Mursi prepones Egypt’s parliamentary elections

Egyptian President Mohammed Mursi has preponed first post-constitution parliamentary elections from April with the dates clashing with Easter, even opposition`s Mohamed ElBaradei threatened boycott.

Cairo: Egyptian President Mohammed Mursi has preponed the first post-constitution parliamentary elections to be held from April with the dates clashing with the Easter holidays, even as a leading opposition figure Mohamed ElBaradei called for a boycott of the polls.
Egypt`s parliamentary elections, previously scheduled to begin on April 27, have been brought forward to start on April 22, according to a statement issued by the presidency yesterday amid calls for boycott.

The decision came after members of Egypt`s Coptic Christian minority had criticised the planned timing of the elections because some voting would take place during their Easter holiday, Ahram online reported.

The change in schedule entailed date changes in all four stages of the anticipated elections.

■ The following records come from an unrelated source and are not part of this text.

Machine-learning estimates for materials that may not exist (not simulated directly):

With ML-r2SCAN, we obtain for W7Tc2Si (tungsten technetium silicide) in R3 a plasma frequency of 3.63 eV.
Calculations on cubic C(110)/cubic CoSi2(110) with ML-r²SCAN+rVV10 (remark: this method failed a lab check) yield a work of separation of 4.55 J/m².
Calculations on melt-quenched amorphous Si20.7Ge12.7O66.7 with ML-r2SCAN (remark: a learned potential made the glass) yield a static dielectric constant of 4.38.
Calculations on SrBeAsF in P4/nmm (absolute temperature 300 K) with ML-r²SCAN+rVV10 yield an isotopically pure lattice thermal conductivity of 9.8 W/(m K).
Calculations on crystalline VC on top of a-HfSiO4, with 2 O/nm² at the interface with ML-r2SCAN (remark: a learned potential made the glass) yield a unrelaxed work of separation of 1.47 J/m².
Calculations on amorphous Sr56Si44 oxide with ML-r²SCAN+rVV10 (remark: a learned potential made the glass) yield a density of 3.78 g/cm³.
With ML-r²SCAN+rVV10 with HSE06 band edges, we obtain for an Y_i center in Y2Se2S in R-3m (remark: further charges may be stable) a transition level above valence band (+1/0) of 2.15 eV.
With an ML model of the study of a defect (r²SCAN+rVV10, against HSE06's band edges), we obtain for a Li_Zn center in ordered Cd0.5Zn0.5Te0.25Se0.75 in C2 (remark: further charges may be stable) a defect's formation energy in mid-gap, under the growth that favours it of 0.25 eV.
With ML-r²SCAN+rVV10, we obtain for a stack of two Ta2MoS6 monolayers (remark: this method failed a lab check) a work of separation of 0.368 J/m².
Calculations on La3PSiSe7 in P63 with ML-r²SCAN+rVV10 yield a hole mass of 1.58 m_e.
Calculations on melt-quenched amorphous bismuth-carbon-nitrogen-hydrogen (28 at.% Bi, 22 at.% C, 14 at.% N and 36 at.% H, mass density 1.943 g cm⁻³) with ML-r²SCAN+rVV10 (remark: a learned potential made the glass) yield a formation energy of -0.04 eV/atom.
Calculations on melt-quenched amorphous Ta15.3Bi15.3Si2.7O66.7 with ML-r²SCAN+rVV10 (remark: a learned potential made the glass) yield a density of 7.88 g/cm³.
Calculations on the Al0.0625In0.9375P/ZnTe0.5625Se0.4375 interface (substrate: InP(001)) with ML-HSE06 + spin-orbit coupling (remark: this method failed a lab check) yield an electron barrier from the first layer into the second of 0.59 eV.
With ML-r2SCAN, we obtain for Ti4GaCo4Bi4Mo in I4/mcm a shear modulus of 43.6 GPa.
With ML-DD-RSH-CAM, we obtain for Cs vacancy in CsLaSnSe3 in P21/m (remark: further charges may be stable) a transition level above valence band (0/-1) of 0.24 eV.
With ML-HSE06, we obtain for Y6AuSe3S2 in P-6m2 an estimated band gap of 0.00 eV.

Machine-learning estimates for possibly hypothetical materials (not first-principles results)

## Ti₄Ag₃Sb₄Pd (space group P2/m, monoclinic)
ML-r2SCAN meta-GGA results
cohesive energy: 3.8 eV per atom

## Ag3O(NO2) (space group I4cm)
ML-r2SCAN meta-GGA results
shear wave velocity: 1.3 km s⁻¹

## PuPtH₆ (space group R3̄m, rhombohedral)
ML-r2SCAN meta-GGA results
Im ε_inter at ħω = 0.5 eV: 18

## CuAu2S4 (space group C2)
ML-r2SCAN, of the electrons alone, at long wavelengths results
refractive index (RI): 3.8

## Y₃PdIr₂Mn₂Ba (space group Cm, monoclinic)
ML-r2SCAN meta-GGA results
daylight transmittance of a 10 nm film: 29 %

## Ba₂Ni₄GaLa (space group R3, rhombohedral)
ML-r2SCAN meta-GGA results
second-order elastic constant C11: 79 GPa

## La₃AsTe₃ (space group P2₁/m, monoclinic)
ML-r2SCAN+rVV10 results
Debye temperature from the first moment of the phonon density of states: 198 K

## Ru₅Mn₄ (space group I4/m, tetragonal)
ML-r2SCAN meta-GGA results
mean sound speed: 3.4 km s⁻¹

The first round of voting will be held on April 22 and 23. The second round will be held on May 11 and 12 in Giza. The third round of voting will be held on May 28 and 29.

The final round is scheduled to take place on June 15 and 16.

Mursi announced the initial election plan on Thursday amid support from Islamist groups, including the Muslim Brotherhood, the group he hails from.

Opposition forces, on the other hand, have been complaining they were sidelined in talks over setting elections laws and time frame.

ElBaradei, prominent critic of Mursi and founding member of the main opposition bloc, the National Salvation Front (NSF), called early yesterday to boycott the elections, saying he will not be "part of an act of deception."

"[I] called for parliamentary election boycott in 2010 to expose sham democracy. Today I repeat my call, will not be part of an act of deception," ElBaradei wrote on Twitter.

However, some within ElBaradei`s opposition coalition, the National Salvation Front (NSF), criticised his decision, saying it was too hasty.